Validate assembled or obtained big data sample

Submitted by sylvia.wong@up… on Sat, 03/06/2021 - 15:47
Sub Topics

As you have leant so far, big data in its raw and unprocessed form can be obtained from various sources, formats and ever-increasing volumes. It is often impractical to test an entire volume of a raw big dataset as it can be:

  • time-consuming
  • resource-intensive (e.g. storage space and processing power)
  • costly.

Raw big dataset – Big data that is in its natural form and is unprocessed. This includes large amounts of data acquired from a variety of big data sources (e.g. internal, external, batch, real-time, interactive etc.) and formats (e.g. structured, unstructured, semi-structured).

Therefore, a more practical approach is to select a smaller and manageable sample of the raw big dataset for testing and further processing.

Testing a smaller sample of the big dataset enables us to:

  • visualise the data easily
  • control the quality of data
  • understand the data and its context
  • examine variations or missing values
  • discover any errors in misclassifications.

This brings us to the topic of data sampling.

What is ‘data sampling’?

Data sampling is a statistical analysis technique used to select, manipulate and analyse a representative subset of data points to identify patterns and trends in the larger data set being examined. 23

Data sampling helps to:22

  • select a representative sample from the raw big dataset
  • reduce the amount of data to a manageable size for testing
  • reduce the processing time for data validation
  • build and run analytical models more quickly while still producing accurate findings
  • help improve the overall big data analysis process.

The basic idea of data sampling is represented as follows.

A diagram depicting an entire dataset
A diagram depicting a data sample or selection of data

The data sampling process for big data testing should be focused on reducing the sample selection bias or sampling errors.

Sample selection bias is a type of bias caused by choosing non-random data for statistical analysis. The bias exists due to a flaw in the sample selection process, where a subset of the data is systematically excluded due to a particular attribute. 26

Sampling error is a statistical error that occurs when an analyst does not select a sample that represents the entire population of data. 27

Sampling methods

There are many sampling methods – however, all can be classified into one of two categories:

Types of sampling methods
Probability sampling Here, every member of the population has an equal chance of being selected to provide data, and a random sample does so.

++++

▶ EXERCISE DETAILS: According to the text on big data sampling, what causes sample selection bias?

++++

Simulation summary

| formula | symmetry | system | theory | result |
|---|---|---|---|---|
| Nb3W3PtAl | R3 | - | vdW-DF | density of states within about 0.4 eV of the Fermi energy 1.030 states/eV per atom |
| ullmannite-type IrSbS | - | F replacing S (FS), substitution level 1/8 | r2SCAN | cell length a 6.076 Å; avg. dopant–NN distance (4 neighbors) 2.533 Å; change in average atomic volume 0.147 % |
| BaSr2S3 | Immm | Lu replacing Sr (LuSr), substitution level 1/10 | PBEsol | calculated max. energy gap near EF 2.076 eV; calculated energy gap between occupied and unoccupied states 0.000 eV |
| BeHfSi | P63/mmc | Sn substituting for Si, 1 in 24 | r2SCAN | ΔE_sub 2.0 eV |
| Nb7Mo | P4/mmm | neutral Mo-on-Nb antisite (site 1 of 4), 32-atom cell | r2SCAN | density of states within about 0.4 eV of the Fermi energy 1.204 states/eV per atom |
| Au5BiS4 | P-1 | As replacing S (AsS) (2-fold site), substitution level 1/12 | r2SCAN | cell length a 4.332 Å; b 7.763 Å; c-axis lattice parameter 7.695 Å; avg. dopant–NN distance (2 neighbors) 2.399 Å; change in average atomic volume 1.868 % |
| Ga2AsSb | Pmn2_1 | - | HSE06 | volume per atom 26 Å³ per atom |
| GaB7In4P8As4 | Fmm2 | - | r2SCAN | mean bond length at the B site for 4-fold coordination 2.090 Å |
| Ti4AuSbN2 | P-6m2 | neutral Sb vacancy (VSb), 32-atom simulation cell | HSE12 | density of states within about 0.4 eV of the Fermi energy 0.412 states/eV per atom |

++++

▶ ANSWER SPACE: It is caused by choosing non-random data for statistical analysis.